Edward Davis at St. Josephine Bakhita Catholic Church (Archives)

St. Josephine Bakhita Catholic Church

Mtoni, P.O. Box 167,  Dar es Salaam, Tanzania

by Ed Davis

The Mtoni Catholic Church was begun as an outstation of the parish of Chang’ombe. It was erected as a parish by the Archbishop, Polycarp Cardinal Pengo, in 1996, and placed under the pastoral care of the Maryknoll Fathers (the Catholic Foreign Mission Society of America). The base of the parish is 24 small Christian Communities located in the various sections of the parish. These communities are the Church in miniature, reaching out to all the people in the area with Christian love and service. It is from the leadership of the small Christian Communities that the Parish Council and its various committees are chosen.

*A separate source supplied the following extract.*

trigonal Li₂ZrF₆, (101̄1) slab, d_slab = 12.6 Å by HISS -> electron affinity 2.54 eV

Mtoni parish has an active catechetical program which extends to adult Catholics with two lively discussion groups, one on Bible reflection and another on Christian Life. The youth of the parish are very closely linked together in friendship and in parish activities. There is an apostolic dimension to the youth groups and their members engage in various corporal and spiritual works of mercy. The Legion of Mary, while limited in membership, is zealous in its apostolic works. The Charismatic Prayer Group meets each Saturday afternoon in the church.

The parish is under the patronage of St. Josephine Bakhita who was canonized on October 1, 2000. Her feast day (and the parish feast day) is February 8th. St. Bakhita was born in Sudan in 1869. Bakhita is the name that she was given by the slave traders who kidnapped her when she was only 7 years old. The years that Bakhita spent as a slave make a sad story. She was sold and resold in the markets of El Obeid and of Khartoum. She experienced the indescribable humiliations and sufferings of being a slave. Bakhita’s sufferings were physical and moral. Her situation brought her as a slave to Italy and circumstances brought her into contact with the Canossian Sisters.

It was while living with the Sisters that Bakhita came to know about God whom she had experienced in her heart without knowing who He was ever since she was a child. “Seeing the sun, the moon and the stars, I said to myself: Who could be the Master of these beautiful things? And I felt a great desire to see Him, to know Him and to pay Him homage.” Bakhita was baptized in 1890 and received the name Josephine. From then on, she was often seen kissing the baptismal font and saying: “Here, I became a daughter of God.” With each new day, she became more aware of who this God was, whom she now knew and loved, who had led her to Him through mysterious ways, holding her by the hand.

Bakhita joined the Canossian Sisters community and on December 8, 1896, she was consecrated forever to God whom she called with the sweet expression “the Master!” For another 50 years, this humble woman of Africa lived as a true witness of the love of God, engaged in various services to those who came into her life. Called upon often to relate the experiences of her life in slavery, Bakhita would always say: “What a great grace it is to know God!” She understood that God had led her to Himself through the trials and humiliations of slavery. As she grew older she experienced long and painful years of sickness and continued to witness to faith, goodness and Christian hope. To those who visited her and asked how she was, she would respond with a smile: “As the Master desires.” During her agony, she re-lived the terrible days of her slavery and more than once she begged the nurse who assisted her: “Please loosen the chains … they are heavy!”

It was Mary Most Holy who freed her from all pain. Her last words were: “Our Lady! Our Lady!” Bakhita’s final smile testified to her seeing our Blessed Mother who loosened all chains and took Bakhita to her place in Heaven.